Second, as a player, my risk-reward calculations are very different in a game than in real life. In real life if you told me I could flip a coin, heads I win 10M pounds, tails I die gruesomely, I wouldn't flip that coin. Life is pretty awesome, thanks.
But in a game, what is death? If the position becomes 'unplayable', I just drop it without penalty. I move on to some other game. So this exact same proposition in a game context translates more to "50% of the time you will get awesome stuff. 50% of the time you will start a new position." Particularly very early in the game when you haven't invested as much, why not gamble on more? Is dropping a position really that big a hit?
So those two factors in general, I think, cause in-game actions to diverge rather notably from historical norms. We aren't playing the long game, and we aren't afraid of being destroyed, so we tend to look for higher risk, faster reward outcomes.
Nothing wrong with this, really. It makes for more exciting games, I think. But I also think it tends to mean that it is harder to use history as a real useful guide for what to do. I think it also tends to be one of the causes of game 'death'. Since your player incentive is to "win big or go home", the number of players in a game will drop off as those whose gambles didn't pay off drop out. But if winners want to enjoy the fruits of their gamble, they also need the games to last. What, if anything, to do?

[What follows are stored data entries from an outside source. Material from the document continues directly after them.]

According to DFT-HSE06, Cu3NiPt2(001) surface (I41/amd) (22.0 Å slab) has a work function Φ of 5.31 eV.
At the WC level, NiPd(001) surface (C2/m) (17.3 Å slab) shows a work function Φ of 4.90 eV.
At the DFT-HSE06 level, the (10-10) surface of Y2RuFe3 (P63/mmc) (8.7 Å film) (remark: doubtful) shows a work function Φ of 2.78 eV.
At the r²SCAN+rVV10 level, Ni2Hf2Mg(100) surface (P4/mbm) (7.2 Å slab) shows a work function Φ of 4.07 eV.
According to DFT-HSE06, CrB-type YGe(100) surface (Cmcm) (4.2 Å slab) has a work function Φ of 3.82 eV.
According to SG4, the (0001) surface of Cr3C2 (R-3c) (9.1 Å film) has a work function Φ of 5.57 eV.
According to DFT-r2SCAN, IrFe5(010) surface (Cmmm) (13.0 Å slab) has a work function Φ of 3.59 eV.
According to DFT-HSE06, the (110) surface of LaY4Au5 (P4/mmm) (7.5 Å film) has a work function Φ of 3.18 eV.
According to DFT (LDA), Ge2Te3(11-20) surface (R-3m) (4.1 Å slab) has a work function Φ of 5.19 eV.
At the v2-sregTM level, the (100) surface of Sr7Ca3 (P-1) (11.1 Å film) shows a work function Φ of 2.61 eV.
At the vdW-DF-cx level, a 2D sheet of SnV2ZrSe8 (C2) (1L nanosheet) shows a work function Φ of 5.60 eV.
At the DFT-PBEsol level, ReTe2(001) surface (Pa-3) (9.8 Å slab) shows a work function Φ of 4.57 eV.
According to DFT-HSE06, a (100) thin film of Co4FeGe (~15 Å thick, indexed on the ordered crystal's axes, outermost Co replaced by Ni) (remark: doubtful) has a work function Φ of 3.91 eV.
According to DFT-PBEsol, AlAu2Pd3(010) surface (Cmmm) (18.6 Å slab) has a work function Φ of 5.03 eV.
At the DFT-HSE06 level, Cu2Pt(11-20) surface (P-3m1) (8.0 Å slab) shows a work function Φ of 4.63 eV.
At the r²SCAN+SOC level, CuBaSe2(001) surface (P4/nmm) (9.4 Å slab) shows a work function Φ of 4.83 eV.
At the DFT-PBEsol level, NbSiSb(100) surface (P4/nmm) (7.3 Å slab) shows a work function Φ of 4.39 eV.
According to DFT-PBEsol, GaInNi4Zr2(10-10) surface (P-3m1) (10.8 Å slab) has a work function Φ of 3.88 eV.
At the HSE12s level, ZnCu2Au(110) surface (Pmm2) (8.7 Å slab) shows a work function Φ of 4.73 eV.
At the DFT-r2SCAN level, Ti2C(100) surface (Pnma) (14.9 Å slab) shows a work function Φ of 2.58 eV.
At the DFT-HSE06 level, Zr2Ge(100) surface (P4/nmm) (9.8 Å slab) shows a work function Φ of 3.61 eV.
At the DFT-r2SCAN level, AlRu4Ti5(110) surface (P4/mmm) (8.7 Å slab) shows a work function Φ of 4.62 eV.
At the DFT (LDA) level, Ag4Zr(110) surface (I4/m) (9.2 Å slab) shows a work function Φ of 4.49 eV.
At the DFT-HSE06 level, AlBa2(010) surface (C2/m) (9.1 Å slab) (remark: doubtful: a label or description may not fit the structure that was computed) shows a work function Φ of 2.29 eV.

This came up in the context of game 10 and the Spanish Succession. I think it is interesting to watch what players will and will not settle for in the process when looking at history as a guide. Historically, I think most nations ended up the poorer for fighting it out. Will be interesting to see how much risk players will want to take to their positions to try to claim more. While it came up in reference to game 10, I do think it is a more general trend.
No real point to this, other than to observe it. Perhaps to invite discussion on how it impacts the game, and what we all think about it.